Article
12 December 2023
£100,000 FOR THE MOST EXCITING BANKNOTE TO COME ON TO THE MARKET THIS YEAR
“The most exciting banknote to come to market anywhere in the world this year.” That is how Noonans’ Head of Banknotes, Andrew Pattison, described the 1941 portrait 100 Fils of King Faisal II of Iraq offered in this sale.
The £100,000 hammer price, paid by a lifetime collector or Iraqi banknotes, fully justified the comment.
The specimen 100 Fils dated from 1941, had the serial number O/00 000000 and was decorated with a portrait of King Faisal II as a young boy.
Consigned by the family of Mr Abraham Elkabir (sometimes known as Ibrahim El-Kabir), Accountant-General of Iraq from 1927 until 1934, and Director-General of the Ministry of Finance for long periods thereafter, the note had never been on the market before.
“It is an almost mythical banknote; it had never been offered at auction before and is unlikely to ever come up again,” said Andrew Pattison. “The note was issued for a matter of weeks and only a single low-grade example is believed to have survived. For dedicated collectors of Iraq, this auction represented the only chance to complete the Iraq series once and for all.”
A specimen 50 Fils from 1944 with the serial number A000000, consigned by the same vendor, took £50,000 against an estimate of £30,000-40,000.
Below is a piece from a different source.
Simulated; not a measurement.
{"material": "amorphous Dy₀.₆Al₀.₄O₁.₅ on InP", "family": "amorphous insulators on silicon, germanium and other cubic channels", "design": {"channel": "InP", "host": "Dy", "guest": "Al", "share": 0.4, "nitrogen": 0}, "what": "one periodic stack of amorphous Dy₀.₆Al₀.₄O₁.₅ and InP(001), with two interfaces", "formula": "Al24Dy36In48O102P40", "method": "A stack is periodic, with two abrupt interfaces on InP(001), and has no native oxide, interlayer, hydrogen or fixed charge. Both of the channel's faces end in In. The insulator has just enough extra anions to take the electrons of the faces' cut bonds. The insulator was melted and quenched between the faces by the learned potential PET-MAD, with every mass set to 25 u, under restraints that keep the channel whole, its back bonds free of anions, the anions apart and the film unpolarised. Then r²SCAN relaxed it for up to about eight steps at one k-point, with the channel's inner planes held, and lined up the two sides by the potentials at their atoms. The insulator's edges are medians over 6 cells of the glass alone, which PET-MAD quenched and r²SCAN relaxed. They are from PBE0 with 1/ε∞ of exact exchange, in one snapshot of PET-MAD's zero-point and 300 K vibrations. The channel's edges are HSE06's at r²SCAN's lattice, with the valence edge raised as spin–orbit coupling raises r²SCAN's. The code is our DFT code, but for the channel's lattice and spin–orbit shift and the glass's ε∞, which are VASP's.", "check_against_measurements": {"summary": "This method failed its check, against internal photoemission from one group on 12 channels and photoemission from seven groups on silicon. Between channels, a change in the insulator's conduction edge over the channel's valence edge was 0.68 eV off (root mean square), where 0.5 was allowed and predicting no change gives 0.70. A change of insulator was 0.69 eV off for electrons, against 0.64, and 0.87 for holes, against 0.92. Without silica, both were about twice as far off as predicting no change. Against internal photoemission, the conduction edges of insulators other than silica lay 0.5 eV too low on silicon, on average, and 0.5 eV too high on germanium. Barriers for holes were 0.7 eV too high on average, and Al₂O₃'s and HfO₂'s on silicon 0.9 to 2.3 eV too high. Nine of the alloy channels weren't compared, SiGe among them. The channel's gap, which the barrier for electrons subtracts, is unchecked, as are the density, the permittivity and the bonds.", "properties": {}}, "known_limit": "Where our DFT code holds a lanthanide's 4f shell in the core, it uses pslibrary's PAW files with an added f projector. That projector was set by agreement with VASP, so a repeat in VASP isn't wholly independent.", "caveats": ["The potential feels no long-range field, and it sets where the ions near the interface end up, and so the interface's dipole. Melting eight pairs again in r²SCAN moved their mean barriers by up to 0.7 eV, and the standard errors leave that out.", "A stack has a gap if r²SCAN gives it over 0.3 eV at its one k-point. The others are averaged in, and the mean is unsound if they are the majority.", "The learned potential treated Dy as Y. DFT has Dy with its 4f shell in the core, so the edges leave out any 4f levels.", "By our own rule, a cell is partly crystallised if its cations' strongest Bragg peak is over half a perfect crystal's. Glassy ones have 0.15 to 0.4 of it, and some lie between.", "The hybrid's gaps of these glasses can miss those of real films by about 2 eV either way. Silica's is 9.9 eV against a measured 8.9 (Afanas'ev and Stesmans, 2000)."], "this_stack": {"electron_barrier_ev": 2.614, "hole_barrier_ev": 2.313, "r2scan_gap_at_one_k_point_ev": 1.65}, "mean_of_all_stacks": {"electron_barrier_ev": 2.722, "hole_barrier_ev": 2.208, "percent_with_a_gap": 100.0}, "partly_crystallised": false, "strongest_bragg_peak_of_the_cations": 0.159, "mean_atom_of_the_channel_faces": {"bonds_to_insulator_anions": 2.312, "bonds_to_insulator_cations": 0.25, "bonds_along_the_face": 0.0, "share_with_under_four_bonds": 0.0}, "largest_force_left_ev_angstrom": 0.053, "quench_ps": 13.8, "structure_from_learned_potential": {"lattice_angstrom": [[11.81, 0.0, 0.0], [0.0, 11.81, 0.0], [0.0, 0.0, 33.289]], "sites_fractional": [["In", 0.9929, 0.9765, 0.4424], ["In", 0.2729, 0.246, 0.4456], ["In", 0.0102, 0.5144, 0.4565], ["In", 0.2865, 0.7468, 0.4381], ["In", 0.4849, 0.0081, 0.4385], ["In", 0.7396, 0.2299, 0.436], ["In", 0.5122, 0.4752, 0.4625], ["In", 0.7499, 0.7374, 0.4484], ["P", 0.1228, 0.3738, 0.4064], ["P", 0.372, 0.131, 0.3917], ["P", 0.1373, 0.8677, 0.3996], ["P", 0.3927, 0.5971, 0.4036], ["P", 0.624, 0.3779, 0.4024], ["P", 0.8823, 0.114, 0.3979], ["P", 0.6264, 0.872, 0.4026], ["P", 0.884, 0.6228, 0.4032], ["In", 0.0043, 0.2541, 0.3565], ["In", 0.2462, 0.9975, 0.3527], ["In", 0.0011, 0.7481, 0.3557], ["In", 0.2463, 0.4958, 0.3577], ["In", 0.5059, 0.2573, 0.3534], ["In", 0.7465, 0.9937, 0.355], ["In", 0.5016, 0.7452, 0.3574], ["In", 0.7538, 0.5028, 0.3572], ["P", 0.125, 0.125, 0.3104], ["P", 0.375, 0.375, 0.3104], ["P", 0.125, 0.625, 0.3104], ["P", 0.375, 0.875, 0.3104], ["P", 0.625, 0.125, 0.3104], ["P", 0.875, 0.375, 0.3104], ["P", 0.625, 0.625, 0.3104], ["P", 0.875, 0.875, 0.3104], ["In", 0.0, 0.0, 0.2661], ["In", 0.25, 0.25, 0.2661], ["In", 0.0, 0.5, 0.2661], ["In", 0.25, 0.75, 0.2661], ["In", 0.5, 0.0, 0.2661], ["In", 0.75, 0.25, 0.2661], ["In", 0.5, 0.5, 0.2661], ["In", 0.75, 0.75,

The sale also included the first major part of the Peter Holland Collection – a superb group of world notes from China, Hyderabad, Ceylon, and Sweden, as well South Africa. Many of these notes had not appeared in auction anywhere for well over a decade.
The highest denomination and rarest Swedish note ever produced sold here for £17,000. From the Sveriges Riksbank in Sweden, the 10,000 Kronor note dated from 1939 to a major world banknotes collector from Eastern Europe. As Andrew Pattison explained: “When this note was issued, it was worth the equivalent of four kilograms of solid gold and would easily have purchased an average house.”